I need to fuzzy match data based on 'Name' in a CSV file in the following format:
Code,Name,Location
123,Test data,LON
456,Data test,LON
789,Other,LON
1234,Test data,NYC
The problem I'm having however, is I want fuzzzywuzzy
to only look at the data of the same location code to that in the iteration.
So on my first loop, 'Test data, LON' should not match 'Test data, NYC'.
This is what I have so far:
import pandas as pd
import numpy as np
from fuzzywuzzy import process
from fuzzywuzzy import fuzz
data = pd.read_csv('data.csv', delimiter=',', usecols=['Code', 'Name', 'Location'])
for index, row in data.iterrows():
location = row['Location']
name = row['Name']
dd = data[data.Location == location ][['Name']]
result = process.extractBests(name, dd, limit=3)
print(result)
The idea behind the above being, to loop through my DataFrame extracting the location and using that as a filter to make a subset of data for fuzzywuzzy to match with.

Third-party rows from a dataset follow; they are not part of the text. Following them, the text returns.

Approximate values from a learned model for materials that may not exist.

Rb2AgPS4 in P-1; ML-r2SCAN + spin-orbit coupling; spin splitting of the conduction band 0.0 meV
HfSn(PO4)2 in C2/m; ML-r2SCAN + spin-orbit coupling; spin splitting of the conduction band 0.0 meV
La₃SbO₇ in P1̄, triclinic; ML-r2SCAN + spin-orbit coupling; spin splitting of the conduction band 0.0 meV
PbRuSn₂Sr₄O₁₃ in P2₁, monoclinic; ML-r2SCAN + spin-orbit coupling; spin splitting of the conduction band 0.4 meV
RbCsO in R3m, rhombohedral; ML-r2SCAN + spin-orbit coupling; spin splitting of the conduction band 0.0 meV
La3TiO5(OH)3 in P21/m; ML-r2SCAN + spin-orbit coupling; spin splitting of the conduction band 0.0 meV
Si₅H₇SbClNO₂ in Pc, monoclinic; ML-r2SCAN + spin-orbit coupling; spin splitting of the conduction band 1.6 meV
HgCd2ZnTe4 in I-4; ML-r2SCAN + spin-orbit coupling; spin splitting of the conduction band 0.0 meV
Cu₂Cs₃O₄ in Cmcm, orthorhombic; ML-r2SCAN + spin-orbit coupling; spin splitting of the conduction band 0.0 meV
TiLu₂O₅ in C2/c, monoclinic; ML-r2SCAN + spin-orbit coupling; spin splitting of the conduction band 0.0 meV
TaKSb₂O₆ in P3̄m1, trigonal; ML-r2SCAN + spin-orbit coupling; spin splitting of the conduction band 0.0 meV
Rb2NaIrF6 in Fm-3m; ML-r2SCAN + spin-orbit coupling; spin splitting of the conduction band 0.0 meV
Lu₂Cs₂Te₃S in P3m1, trigonal; ML-r2SCAN + spin-orbit coupling; spin splitting of the conduction band 0.0 meV
Sn₂₆H₃₄Ag₂Cl₁₀O₆ in P1̄, triclinic; ML-r2SCAN + spin-orbit coupling; spin splitting of the conduction band 0.0 meV
Sn₃Na₄BaO₆ in R3̄m, rhombohedral; ML-r2SCAN + spin-orbit coupling; spin splitting of the conduction band 0.0 meV
SbV₃O₉ in P1̄, triclinic; ML-r2SCAN + spin-orbit coupling; spin splitting of the conduction band 0.0 meV
ZrBa₂F₈ in C2/m, monoclinic; ML-r2SCAN + spin-orbit coupling; spin splitting of the conduction band 0.0 meV
GaInB₈O₁₅ in P1̄, triclinic; ML-r2SCAN + spin-orbit coupling; spin splitting of the conduction band 0.0 meV
ThS2Br2 in C2/m; ML-r2SCAN + spin-orbit coupling; spin splitting of the conduction band 0.0 meV
K3Sb4O10(BO3) in P-1; ML-r2SCAN + spin-orbit coupling; spin splitting of the conduction band 0.0 meV
BaCl₂F₈ in I4̄, tetragonal; ML-r2SCAN + spin-orbit coupling; spin splitting of the conduction band 1.3 meV
Bi₃Mg₆Sb in P2₁/c, monoclinic; ML-r2SCAN + spin-orbit coupling; spin splitting of the conduction band 0.0 meV
Ag₅YBaS₅ in P1̄, triclinic; ML-r2SCAN + spin-orbit coupling; spin splitting of the conduction band 0.0 meV
Zn₂CdS₃ in Cmc2₁, orthorhombic; ML-r2SCAN + spin-orbit coupling; spin splitting of the conduction band 0.0 meV
AlSnF7 in C2221; ML-r2SCAN + spin-orbit coupling; spin splitting of the conduction band 0.0 meV
SrCa2MoN4 in Pmn21; ML-r2SCAN + spin-orbit coupling; spin splitting of the conduction band 0.1 meV
AlMg₂LiTe₄ in I4̄2m, tetragonal; ML-r2SCAN + spin-orbit coupling; spin splitting of the conduction band 0.0 meV
C32H20Al2N2O8 in C2/m; ML-r2SCAN + spin-orbit coupling; spin splitting of the conduction band 0.0 meV
ScY₂Rb₃S₆ in C2/m, monoclinic; ML-r2SCAN + spin-orbit coupling; spin splitting of the conduction band 0.0 meV
AcCs₂KSb₂ in P3̄m1, trigonal; ML-r2SCAN + spin-orbit coupling; spin splitting of the conduction band 0.0 meV
Sc₈Na₇RbB₈O₂₈ in Pmm2, orthorhombic; ML-r2SCAN + spin-orbit coupling; spin splitting of the conduction band 0.0 meV
YRaF₅ in C2/c, monoclinic; ML-r2SCAN + spin-orbit coupling; spin splitting of the conduction band 0.0 meV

Any help, or a nudge in the right direction, would be greatly appreciated. Thanks.
Edit
I'd like the match output as follows, I can then look into laying this out as I see fit:
('Test data', [('Test data', 100, 0), ('Test data', 100, 3), ('Data test', 95, 1), ('Other', 34, 2)])
('Data test', [('Data test', 100, 1), ('Test data', 95, 0), ('Test data', 95, 3), ('Other', 36, 2)])
This data should only containing matches from the same Location
though.
As further context, I have 110k rows of data with variations in the Name
column, I'd like to find these variations. I only care about matches within the same Location
so do not deem it necessary to fuzzy look up based on my whole 110k dataset.